John McCain (R-AZ) and Maria Cantwell (D-WA) joined Warren in introducing the bill today which they say reduces the risk of another financial crisis and decreases risk to the American taxpayer.

“Despite the progress we’ve made since 2008, the biggest banks continue to threaten the economy,” said Senator Elizabeth Warren.

“The four biggest banks are now 30% larger than they were just five years ago, and they have continued to engage in dangerous, high-risk practices that could once again put our economy at risk,” she added in a statement today.

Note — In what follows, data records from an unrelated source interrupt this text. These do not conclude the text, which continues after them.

Si 4.332 4.823 15.962
Si -2.236 8.81 15.954
H -4.48 9.891 16.043
H 0.279 1.035 16.121
H 3.415 2.523 16.077
H 1.905 5.309 16.091
H -0.255 10.304 16.145
H 6.782 5.128 16.198
H 5.96 6.684 16.189
H -3.677 6.81 16.24
H 2.855 6.797 16.237
H 0.228 8.612 16.226
H 8.564 0.923 16.303
H 5.181 2.5 16.255
C 10.99 3.086 16.31
H 2.836 10.777 16.34
H 6.093 10.848 16.252
H -1.969 6.389 16.399
C -3.47 10.14 16.382
C 12.579 0.503 16.543
C 4.27 3.046 16.514
C 2.813 5.741 16.52
C -0.544 9.322 16.531
C 5.891 5.654 16.551
C -2.718 7.149 16.641
C 9.476 0.428 16.65
O 4.454 8.762 16.956
H 11.031 3.26 17.389
H -3.515 10.297 17.463
H 12.652 0.561 17.632
H 4.163 2.997 17.602
H 2.716 5.702 17.608
H 5.933 5.672 17.644
H -0.525 9.388 17.623
H 9.488 0.458 17.743
H -2.8 7.185 17.73
Cl 7.305 8.57 18.483
Mo 5.07 8.779 18.517
O 4.66 10.26 19.186
Cl 4.112 7.163 19.757

A slab (C9Cl2H60MoN60O11Si48), relaxed in r2SCAN+rVV10 with the first 60 atoms held:
191
Lattice="13.1581 0 0 -6.5791 11.3953 0 0 0 27.5" pbc="T T F"
H 10.907 0.976 6
H 6.859 1.361 6
H 1.971 1.461 6
H 4.328 4.775 6
H 0.28 5.159 6
H 8.55 5.26 6
H -2.251 8.573 6
H 6.859 8.958 6
H 1.971 9.058 6
H 4.546 1.866 6.36
H -0.657 2.727 6.36
H 9.269 3.005 6.359
H -2.033 5.664 6.36
H 5.922 6.525 6.36
H 2.689 6.803 6.359
H 4.546 9.463 6.36
H -0.657 10.323 6.36
H -3.89 10.602 6.359
N 8.772 0 7.197
Si 10.487 0.212 7.197
Si 7.731 1.379 7.197
Si 1.52 2.207 7.197
N -0.203 2.392 7.197
N 4.609 2.426 7.197
N 8.752 2.779 7.197
N 2.193 3.798 7.197
Si 3.908 4.011 7.197
Si 1.152 5.177 7.197
Si 8.099 6.006 7.197
N -1.97 6.225 7.197
N 6.376 6.191 7.197
N 2.173 6.577 7.197
N -4.386 7.597 7.197
Si -2.672 7.809 7.197
Si 7.731 8.975 7.197
Si 1.52 9.804 7.197
N -0.203 9.989 7.197
N 4.609 10.023 7.197
N -4.406 10.375 7.197
N 4.386 0 8.649
N 10.985 1.02 8.649
N 1.97 1.372 8.649
N 6.783 1.406 8.649
Si 5.059 1.591 8.649
Si -1.152 2.42 8.649
Si 9.251 3.586 8.649
N -2.193 3.799 8.649
N 4.406 4.818 8.649
N 0.203 5.205 8.649
N 8.549 5.171 8.649
Si -1.52 5.389 8.649
Si 5.427 6.218 8.649
Si 2.672 7.384 8.649
N 4.386 7.597 8.649
N -2.173 8.617 8.649
N 1.97 8.969 8.649
N 6.782 9.003 8.649
Si 5.059 9.188 8.649
Si -1.152 10.017 8.649
Si -3.908 11.183 8.649
N 8.77 0.001 10.118
Si 10.491 0.199 10.101
Si 7.739 1.39 10.098
Si 1.508 2.21 10.094
N -0.219 2.392 10.098
N 4.616 2.411 10.103
N 8.764 2.79 10.096
N 2.191 3.8 10.121
Si 3.911 3.998 10.101
Si 1.159 5.19 10.098
Si 8.087 6.009 10.095
N -1.963 6.21 10.104
N 6.36 6.191 10.099
N 2.186 6.588 10.097
N -4.388 7.599 10.121
Si -2.668 7.797 10.102
Si 7.737 8.988 10.1
Si 1.508 9.807 10.095
N -0.219 9.988 10.099
N 4.619 10.008 10.105
N -4.395 10.387 10.097
N 1.973 1.383 11.538
N 0.219 5.229 11.55
N 8.554 5.182 11.537
N 1.976 8.98 11.536
N 10.983 1 11.556
N 6.798 1.429 11.55
Si 5.079 1.582 11.566
Si -1.159 2.4 11.563
Si 9.249 3.603 11.553
N 4.404 4.8 11.556
Si -1.501 5.383 11.568
Si 5.422 6.201 11.565
Si 2.67 7.401 11.556
N -2.175 8.595 11.559
N 6.799 9.024 11.555
Si 5.08 9.182 11.572
Si -1.156 9.995 11.567
Si -3.91 11.197 11.557
N -2.191 3.795 11.665
N 4.388 7.594 11.667
N -2.191 11.389 11.667
N -0.136 2.401 12.922
N 6.443 6.195 12.923
N -0.132 9.989 12.924
Si 10.483 0.23 13.024
Si 7.729 1.341 13.015
Si 1.542 2.216 12.998
N 4.579 2.443 12.985
N 8.756 2.728 12.959
Si 3.905 4.025 13.019
Si 1.148 5.142 13.014
Si 8.122 6.011 13.002
N -2 6.242 12.99
N 2.176 6.525 12.96
Si -2.674 7.825 13.026
Si 7.728 8.937 13.022
Si 1.548 9.81 13.002
N 4.585 10.045 12.994
N -4.407 10.323 12.959
N 2.205 11.389 13.144
N 2.204 3.793 13.152
N -4.374 7.588 13.159
H 4.086 1.818 13.622
H 9.544 2.636 13.597
H -2.499 5.615 13.624
H 2.951 6.449 13.615
H 4.089 9.421 13.633
H -3.635 10.258 13.619
H -0.58 2.768 13.754
H 5.99 6.507 13.772
H -0.583 10.307 13.771
H 1.846 0.436 14.226
H 6.011 1.962 14.184
H 8.447 4.203 14.155
H -0.575 5.754 14.184
H 1.873 8.026 14.206
H 6.012 9.542 14.212
O 10.939 1.129 14.291
O 2.056 1.382 14.313
O 6.765 1.363 14.336
O 4.382 4.9 14.302
O 0.176 5.149 14.328
O 8.631 5.151 14.302
O -2.195 8.709 14.299
O 6.772 8.948 14.349
O 2.078 8.972 14.307
Si 10.977 1.246 15.948
H -1.33 3.584 15.873
H -3.119 11.116 15.938
H 10.062 3.57 15.979
Si 4.34 4.83 15.962
Si -2.245 8.798 15.958
H -4.454 9.948 16.037
H 0.274 1.04 16.117
H 3.438 2.522 16.09
H 1.912 5.298 16.095
H 6.79 5.153 16.186
H 5.957 6.702 16.185
H 2.849 6.795 16.23
H -3.761 6.85 16.233
H -0.204 10.209 16.16
H 6.1 10.845 16.215
H 8.56 0.888 16.294
H 5.206 2.514 16.256
C 10.973 3.073 16.326
H 0.202 8.497 16.258
H 2.848 10.751 16.338
H -2.071 6.365 16.397
C -3.438 10.167 16.381
C 12.579 0.493 16.529
C 4.291 3.053 16.52
C 2.815 5.74 16.521
C 5.897 5.67 16.545
C 9.476 0.404 16.646
C -2.791 7.153 16.638
C -0.54 9.243 16.551
O 4.449 8.759 16.97
H 11.036 3.239 17.406
H -3.486 10.326 17.462
H 12.654 0.528 17.619
H 4.193 3.006 17.609
H 2.72 5.708 17.609
H 5.945 5.686 17.638
H -0.528 9.316 17.643
H 9.484 0.437 17.738
H -2.876 7.191 17.727
Cl 7.31 8.608 18.481
Mo 5.072 8.783 18.528
O 4.645 10.257 19.201
Cl 4.142 7.152 19.769

A slab (C9H60N60O9Si48), relaxed in r2SCAN+rVV10 with the first 60 atoms held:
186
Lattice="13.1581 0 0 -6.5791 11.3953 0 0 0 25" pbc="T T F"
H 10.907 0.976 6
H 6.859 1.361 6
H 1.971 1.461 6
H 4.328 4.775 6
H 0.28 5.159 6
H 8.55 5.26 6
H -2.251 8.573 6
H 6.859 8.958 6
H 1.971 9.058 6
H 4.546 1.866 6.36
H -0.657 2.727 6.36
H 9.269 3.005 6.359
H -2.033 5.664 6.36
H 5.922 6.525 6.36
H 2.689 6.803 6.359
H 4.546 9.463 6.36
H -0.657 10.323 6.36
H -3.89 10.602 6.359
N 8.772 0 7.197
Si 10.487 0.212 7.197
Si 7.731 1.379 7.197
Si 1.52 2.207 7.197
N -0.203 2.392 7.197
N 4.609 2.426 7.197
N 8.752 2.779 7.197
N 2.193 3.798 7.197
Si 3.908 4.011 7.197
Si 1.152 5.177 7.197
Si 8.099 6.006 7.197
N -1.97 6.225 7.197
N 6.376 6.191 7.197
N 2.173 6.577 7.197
N -4.386 7.597 7.197
Si -2.672 7.809 7.197
Si 7.731 8.975 7.197
Si 1.52 9.804 7.197
N -0.203 9.989 7.197
N 4.609 10.023 7.197
N -4.406 10.375 7.197
N 4.386 0 8.649
N 10.985 1.02 8.649
N 1.97 1.372 8.649
N 6.783 1.406 8.649
Si 5.059 1.591 8.649
Si -1.152 2.42 8.649
Si 9.251 3.586 8.649
N -2.193 3.799 8.649
N 4.406 4.818 8.649
N 0.203 5.205 8.649
N 8.549 5.171 8.649
Si -1.52 5.389 8.649
Si 5.427 6.218 8.649
Si 2.672 7.384 8.649
N 4.386 7.597 8.649
N -2.173 8.617 8.649
N 1.97 8.969 8.649
N 6.782 9.003 8.649
Si 5.059 9.188 8.649
Si -1.152 10.017 8.649
Si -3.908 11.183 8.649
N 8.77 0.001 10.116
Si 10.49 0.2 10.101
Si 7.738 1.391 10.098
Si 1.508 2.209 10.095
N -0.219 2.392 10.099
N 4.617 2.411 10.103
N 8.764 2.789 10.096
N 2.191 3.8 10.119
Si 3.911 3.998 10.101
Si 1.159 5.189 10.098
Si 8.087 6.008 10.095
N -1.963 6.209 10.103
N 6.361 6.19 10.099
N 2.186 6.587 10.095
N 8.77 7.598 10.123
Si -2.668 7.797 10.101
Si 7.738 8.988 10.098
Si 1.508 9.806 10.095
N -0.219 9.988 10.099
N 4.617 10.008 10.103
N -4.394 10.386 10.096
N 1.977 1.383 11.537
N 6.797 1.427 11.55
N 0.218 5.226 11.549
N 8.556 5.181 11.536
N 1.976 8.979 11.535
N 6.797 9.024 11.55
N 10.982 1.001 11.556
Si 5.078 1.585 11.568
Si -1.156 2.4 11.566
Si 9.249 3.6 11.555
N 4.402 4.8 11.555
Si -1.502 5.383 11.567
Si 5.422 6.199 11.565
Si 2.67 7.398 11.554
N -2.178 8.598 11.556
Si 5.078 9.181 11.568
Si -1.157 9.997 11.565
Si -3.909 11.197 11.555
N -2.19 3.794 11.666
N 4.388 7.593 11.666
N -2.191 11.391 11.666
N -0.133 2.39 12.923
N 6.445 6.19 12.922
N -0.134 9.988 12.923
Si 10.483 0.231 13.023
Si 7.725 1.339 13.015
Si 1.546 2.211 13.001
N 4.581 2.449 12.987
N 8.752 2.724 12.957
Si 3.903 4.03 13.023
Si 1.145 5.138 13.015
Si 8.123 6.01 13
N -2 6.247 12.986
N 2.172 6.522 12.957
Si -2.677 7.828 13.023
Si 7.725 8.937 13.016
Si 1.545 9.808 13
N 4.58 10.044 12.987
N -4.406 10.32 12.956
N 2.203 3.791 13.153
N -4.377 7.588 13.155
N 2.203 11.386 13.154
H 4.088 1.823 13.625
H 9.526 2.65 13.613
H -2.493 5.621 13.624
H 2.949 6.44 13.609
H 4.086 9.418 13.624
H -3.632 10.244 13.613
H -0.585 2.704 13.773
H 5.994 6.5 13.773
H -0.586 10.296 13.774
H 1.861 0.423 14.202
H 6.005 1.959 14.18
H 8.436 4.215 14.194
H -0.578 5.758 14.175
H 1.863 8.009 14.179
H 6.007 9.563 14.183
O 10.956 1.12 14.295
O 2.07 1.368 14.307
O 6.756 1.356 14.331
O 4.372 4.923 14.294
O 0.172 5.153 14.327
O 8.64 5.161 14.306
O -2.206 8.719 14.295
O 2.064 8.955 14.301
O 6.756 8.957 14.332
Si 10.911 1.138 15.959
Si 4.367 4.936 15.958
Si -2.219 8.708 15.96
H 8.536 1.877 16.062
H 9.646 3.259 16.144
H 1.924 5.38 16.14
H 6.806 5.389 16.131
H -3.205 6.44 16.139
H 5.883 6.894 16.11
H 0.24 8.996 16.148
H -4.631 9.3 16.137
H 3.253 10.306 16.129
H 0.219 1.279 16.211
H 3.535 2.611 16.163
H -0.495 2.892 16.155
H 2.856 6.886 16.199
H -0.576 10.56 16.164
H -3.608 10.747 16.208
H 5.304 2.663 16.303
H -1.435 6.371 16.264
H 5.006 10.183 16.362
C -0.639 1.875 16.534
C 9.488 2.226 16.47
C 2.84 5.84 16.521
C 5.889 5.865 16.486
C -2.324 6.944 16.548
C -0.643 9.525 16.514
C -3.691 9.701 16.523
C 4.377 3.178 16.571
C 4.123 10.792 16.579
H -0.616 1.932 17.625
H 9.395 2.249 17.56
H 2.781 5.845 17.613
H 5.941 5.923 17.577
H -2.396 6.907 17.639
H -0.59 9.549 17.606
H -3.753 9.703 17.615
H 4.296 3.151 17.661
H 3.983 10.787 17.663

A slab (C9H60N60O9Si48), relaxed in r2SCAN+rVV10 with the first 60 atoms held:
186
Lattice="13.1581 0 0 -6.5791 11.3953 0 0 0 25" pbc="T T F"
H 10.907 0.976 6
H 6.859 1.361 6
H 1.971 1.461 6
H 4.328 4.775 6
H 0.28 5.159 6
H 8.55 5.26 6
H -2.251 8.573 6
H 6.859 8.958 6
H 1.971 9.058 6
H 4.546 1.866 6.36
H -0.657 2.727 6.36
H 9.269 3.005 6.359
H -2.033 5.664 6.36
H 5.922 6.525 6.36
H 2.689 6.803 6.359
H 4.546 9.463 6.36
H -0.657 10.323 6.36
H -3.89 10.602 6.359
N 8.772 0 7.197
Si 10.487 0.212 7.197
Si 7.731 1.379 7.197
Si 1.52 2.207 7.197
N -0.203 2.392 7.197
N 4.609 2.426 7.197
N 8.752 2.779 7.197
N 2.193 3.798 7.197
Si 3.908 4.011 7.197
Si 1.152 5.177 7.197
Si 8.099 6.006 7.197
N -1.97 6.225 7.197
N 6.376 6.191 7.197
N 2.173 6.577 7.197
N -4.386 7.597 7.197
Si -2.672 7.809 7.197
Si 7.731 8.975 7.197
Si 1.52 9.804 7.197
N -0.203 9.989 7.197
N 4.609 10.023 7.197
N -4.406 10.375 7.197
N 4.386 0 8.649
N 10.985 1.02 8.649
N 1.97 1.372 8.649
N 6.783 1.406 8.649
Si 5.059 1.591 8.649
Si -1.152 2.42 8.649
Si 9.251 3.586 8.649
N -2.193 3.799 8.649
N 4.406 4.818 8.649
N 0.203 5.205 8.649
N 8.549 5.171 8.649
Si -1.52 5.389 8.649
Si 5.427 6.218 8.649
Si 2.672 7.384 8.649
N 4.386 7.597 8.649
N -2.173 8.617 8.649
N 1.97 8.969 8.649
N 6.782 9.003 8.649
Si 5.059 9.188 8.649
Si -1.152 10.017 8.649
Si -3.908 11.183 8.649
N 8.766 -0.001 10.117
Si 10.485 0.203 10.1
Si 7.737 1.389 10.098
Si 1.508 2.21 10.095
N -0.218 2.392 10.098
N 4.614 2.41 10.104
N 8.761 2.789 10.094
N 2.191 3.8 10.121
Si 3.91 3.999 10.101
Si 1.16 5.192 10.098
Si 8.092 6.007 10.091
N -1.958 6.211 10.104
N 6.364 6.189 10.099
N 2.186 6.59 10.098
N -4.383 7.596 10.115
Si -2.665 7.796 10.1
Si 7.738 8.981 10.098
Si 1.507 9.804 10.099
N -0.221 9.987 10.099
N 4.62 10.012 10.104
N -4.397 10.385 10.097
N 10.952 1.025 11.544
N 1.976 1.383 11.537
N 6.795 1.431 11.549
N 0.221 5.226 11.549
N 8.57 5.181 11.528
N 1.974 8.98 11.542
Si 5.075 1.581 11.567
Si -1.162 2.399 11.56
Si 9.254 3.596 11.55
N 4.398 4.801 11.559
Si -1.498 5.381 11.566
Si 5.419 6.204 11.56
Si 2.673 7.404 11.559
N -2.174 8.596 11.557
N 6.799 8.993 11.552
Si 5.077 9.189 11.573
Si -1.153 9.997 11.568
Si -3.914 11.196 11.556
N -2.189 3.796 11.664
N 4.39 7.595 11.658
N -2.195 11.388 11.672
N -0.14 2.389 12.918
N 6.442 6.168 12.921
N -0.126 10.001 12.921
N 4.617 10.094 12.946
Si 10.487 0.236 13.017
Si 7.725 1.344 13.014
Si 1.537 2.209 13.001
N 4.575 2.444 12.987
N 8.747 2.737 12.962
Si 3.895 4.024 13.018
Si 1.146 5.139 13.016
Si 8.124 5.997 12.988
N -1.996 6.241 12.989
N 2.175 6.521 12.957
Si -2.676 7.82 13.017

Warren is referring to JPMorgan Chase JPM +1.3%, Bank of America BAC +0.72%, Citigroup C +0.57% and Wells Fargo WFC +0.57%. It should be noted that some of the nation’s biggest banks are now bigger because of last minute emergency mergers and acquisitions that took place during the crisis in 2008–some notable deals were encouraged by the government itself.

Senator Warren is doing what many elected her to do in November; take on Wall Street in a post-crisis era. The former Harvard Law School professor and former White House official who served as a special advisor to the Secretary of the Treasury helped create the Consumer Financial Protection Bureau.

That’s where she gained many of her adversaries as well as supporters.

It’s no surprise Warren is introducing this bill. She’s already called for a more modern version of Glass-Stegall which separated investment banks from retail banks. The law was repealed in 1999 after Citicorp and Travelers Group announced they were merging.

If passed Warren’s updated version of Glass-Steagall would give banks five years to start splitting up.

Of course, getting enough support to get the bill passed won’t be easy. It’s not the first time a lawmaker has tried to split banks up.

Wall Street argues it needs its banks to remain big in order to remain competitive.

Bank of America CEO Brian Moynihan has spoken against the measure saying universal banking model is the “most important” model there is because it gives consumers access to global information, capital markets, investment advice and basic banking all in one place. “We can’t be competitive if we can’t provide all those services to our consumers,” he said.

JPM’s CEO Jamie Dimon has argued the same. ““There are huge benefits to size. We bank Caterpillar in like 40 countries. We can do a $20 billion bridge loan overnight for a company that’s about to do a major acquisition. Size lets us build a $500 million data center that speeds up transactions and invest billions of dollars in products like ATMs and apps that allow your iPhone to deposit checks. We move $2 trillion a day, and you can see it by account, by company. These aren’t, like, little things. And they accrue to the customer. That’s what capitalism is,” he told New York Magazine last year.

It’s no surprise banks don’t want to be broken up but that’s not going to stop Elizabeth Warren from trying.